We have shea butter around for the wintertime air. It's pretty great, yes.
posted by Miko 06 June | 07:49
Check out her other videos.
posted by Miko 06 June | 08:05
The "you are hiding something" trope works better as a sight gag, so the joke might have worked if she was super-gorgeous with remarkably perfect skin. Her vanity then is what would be funny.
posted by Ardiril 06 June | 08:43
We have shea butter around for the wintertime air.

There are guys who hawk this stuff on the streets of New York. The first time I heard one, I thought he was saying "Shaved Butter" and pictured a stick of Land O' Lakes with a beard.
posted by jonmc 06 June | 09:12
Dear historically marginalized people: why are products useful to your demographic so marginalized in retail spaces and general discussions of personal care?

Yeah, that's pretty off-note. When I started getting interested in natural body products, I found tons of discussion of cocoa butter and oils and shea butter online, just not in places with a presumed-white-majority target audience.

I can testify that cocoa butter makes a fantastic moisturizer. I have a little tub of cocoa butter that I bought inattentively; I was intending to buy coconut oil but, I dunno, got distracted by a sparkly thing, and picked up the wrong thing. It's great for all the rough bits: elbows and heels and cracking archaeologist hands. It does, however, smell powerfully of chocolate, which is a bit weird when it's coming from your feet. (I have also used it on my hair and it made a good deep conditioner, but it was much harder to wash out than olive oil.)
posted by Elsa 06 June | 11:16
I found tons of discussion of cocoa butter and oils and shea butter online, just not in places with a presumed-white-majority target audience.

Yes, this is true and interesting. And even in stores, you often have to go to a beauty supply or black hair care place in order to find the stuff. You don't read about it in a lot of magazines - maybe because no megacorporation with expensive global branding and advertising is really owning that corner of the market.
posted by Miko 06 June | 11:53
another thing people talk about related to this is Black Soap; i gotta figure out what that is and if I can find it..

(another personal care thing I read about while on 'urban' forums: washcloths for rubbing the soap on your body. seems kinda strange to me but some of the posters are like.. they find it impossible to just rub the soap on their skin it takes too long etc. so it's just interesting people grow up with certain ways of grooming and if you don't mingle a lot things that are kinda personal like that just stay invisible to you.

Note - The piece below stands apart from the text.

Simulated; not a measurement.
{"formula": "SrCu2Sb2", "space_group": "P4/nmm", "property": "Mössbauer parameters", "of": {"nucleus": "121Sb"}, "method": {"name": "r²SCAN", "program": "dft", "known_error": "In our tests its isomer shifts missed 16 measured ones by 0.5 mm/s on average, and its quadrupole couplings missed 83 measured ones of various elements, three of them Sb's, by 10% in the median."}, "notes": ["The parameters are for atoms at rest. Velocities are for the γ ray of 37.13 keV. The coupling is eQVzz, for the ground level's tabulated quadrupole moment Q of −543 mb (Stone, IAEA, INDC(NDS)-0833, 2021). A site's number counts its element's sites in the structure's order.", "The isomer shift is against InSb, from the density at the nucleus by a straight line that is fitted to the measured shifts of 16 sites. In our tests that line put InSb itself at +0.47 mm/s, and not at zero. How well it ranks similar crystals hasn't been tested.", "Spin–orbit coupling is left out, which can move the gradients at and beside Sb. In our tests it moved some heavy elements' by next to nothing, and Bi's in Bi₂Se₃ by over half."], "caution": "The crystal's structure or ground state is in some doubt; see the notes after the results.", "values": {"sites": {"Sb1": {"isomer_shift_mm_per_s": -1.28, "quadrupole_coupling_mm_per_s": 11.76, "Vzz_1e21_V_per_m2": -26.8, "asymmetry": 0, "Vzz_axis": "along c"}, "Sb2": {"isomer_shift_mm_per_s": 1.85, "quadrupole_coupling_mm_per_s": null}}, "mean_isomer_shift_mm_per_s": 0.29}, "structure": {"origin_choice": 2, "cell": {"a": 4.555, "c": 10.802}, "sites": [["Sr", "2c", 0.25, 0.25, 0.237], ["Cu", "2a", 0.75, 0.25, 0], ["Cu", "2c", 0.25, 0.25, 0.6328], ["Sb", "2b", 0.75, 0.25, 0.5], ["Sb", "2c", 0.25, 0.25, 0.8706]], "relaxed_in": "r²SCAN", "starting_structure": "a calculated one from the Alexandria database"}, "ground_state": {"method": "r²SCAN", "program": "dft", "energy_above_hull_meV_per_atom": 0, "magnetic_order": "none"}, "notes_on_the_results": {"notes": ["At Sb2 the calculation gives a quadrupole coupling eQVzz of +0.03 mm/s, from Vzz = −0.072 along c (towards a neighbouring Cu) and η = 0.09 (a coarser mesh of k-points changes it by 0.04 mm/s), with Vzz in 10²¹ V/m². The mesh changes the quadrupole coupling by more than its size, so it isn't given as a value.", "By Löwdin's projections, Sb1's valence shell holds 1.70 s and 3.60 p electrons, of which the p orbital along the axis of Vzz holds 1.41 electrons, and the two across it 1.09 each on average; Sb2's valence shell holds 1.54 s and 4.07 p electrons, of which the p orbital along the axis of Vzz holds 1.36 electrons, and the two across it 1.35 each on average. These counts move charge from anions to cations, so they compare only between sites with like neighbours, and to about 0.03 electron. In our tests such counts followed large changes of a gradient, but not always those of about 10%. In a few test crystals an s electron was worth about −19 mm/s of shift, and a p electron +1.", "The remaining notes are on the crystal's structure and ground state.", "The crystal's relaxation began in space group P2_1/m with 10 atoms in the primitive cell, and ended within 0.03 Å of the higher symmetry of space group P4/nmm.", "Learned potentials relaxed some other structures of this formula and put them higher, and DFT didn't calculate them, so one may still be lower."]}, "run_times": {"this_property": ["r²SCAN single point with electric field gradients, 2 runs (10 atoms): 22 s (784 k-points) and 33 s (1,690 k-points) on 16 vCPUs (AMD EPYC).", "r²SCAN single point (10 atoms, 384 k-points): 23 s on 16 vCPUs (AMD EPYC).", "Together these used 21 vCPU-minutes."]}}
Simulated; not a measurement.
{"formula": "La7SiBi2N2", "space_group": "I4/mmm", "property": "Bader charges", "method": {"name": "r²SCAN+rVV10, with Bader's analysis of the density", "program": "our DFT code", "known_error": "In our tests on over 100 crystals, our DFT code's and VASP's mean charges of an element differed by 0.01 e in the median, and by about 0.3 e at most, in perchlorates, where our DFT code's match a calculation with all the electrons."}, "notes": ["Sites are numbered by element in the order of the structure's list, and are given only where an element's atoms differ by 0.05 e or more.", "A Bader charge is not an oxidation state: in a salt it's usually smaller, and in an alloy it also counts how the atoms share the space.", "Our own script averages the atoms' charges, and gives any maximum of the density on a bond between two like atoms of a non-metal or metalloid to those atoms.", "Electrons between the atoms, as in an electride, count as an atom's unless the density has a maximum there.", "The values leave out spin–orbit coupling."], "values": {"mean_charges_e": {"La": 1.3, "Si": -1.99, "Bi": -1.74, "N": -1.81}, "charges_of_unlike_sites_e": {"La1": 0.94, "La2": 1.55, "La3": 1.26}, "mean_basin_volumes_Å3": {"La": 24.2, "Si": 35.2, "Bi": 49.7, "N": 14.1}}, "structure": {"cell": {"a": 4.989, "c": 26.709}, "sites": [["La", "2a", 0, 0, 0], ["La", "4e", 0, 0, 0.1906], ["La", "8g", 0, 0.5, 0.0863], ["Si", "2b", 0, 0, 0.5], ["Bi", "4e", 0, 0, 0.3188], ["N", "4e", 0, 0, 0.1001]], "relaxed_in": "r²SCAN+rVV10", "starting_structure": "a calculated one from the Alexandria database"}, "ground_state": {"method": "r²SCAN+rVV10", "program": "our DFT code", "energy_above_hull_meV_per_atom": 30, "magnetic_order": "none"}, "run_times": {"this_property": ["Our DFT code, r²SCAN+rVV10 single point with Bader charges (12 atoms, 256 k-points): 44 s on 4 vCPUs (AMD EPYC)."]}}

It also seems that starting off from washcloths makes you more receptive to rocking with sponges, poofs, loofahs and more exfoliating type artifacts)
posted by Firas 06 June | 12:05
Well, I don't like to rub soap directly on my skin. I don't think I have any racial or ethnic associations with the use of a washcloth or scrubby. I'm white and I was taught to use a washcloth. It really scrubs better than your bare hands can scrub, and helps with exfoliation. Also you don't drop it like you do a soap bar.

These days I more often use those plastic scrubbies because they don't need to go into the washer, but I think washcloth use is just American, basically.
posted by Miko 06 June | 12:08
That reminds me of the (in)famous AskMe washcloth thread.
posted by matildaben 06 June | 12:20
Washcloths are like handkerchiefs. Great if you use them, not something you miss if you don't. I don't use them myself but I keep them around to offer to others.
posted by Hugh Janus 06 June | 12:58
Yeah, I think she's trying to be funny but it falls flat.

I've never used "the butters" although I see them in every store that carries bathing products (really, lady, no one is hiding them). I probably should try them out as my skin is very dry. But although I love to eat chocolate, I'd rather not smell like it.

Washcloths (how did I miss that thread?!): I was brought up with them (SoCal), but don't use them now. I use a scrubbie/scrubby/poof/pouf when my energy will handle it, but I usually just use my hands.

Scrubbie, scrubby, poof, pouf should be a kids bathing song.
posted by deborah 06 June | 15:48
Has this woman never set foot in The Body Shop?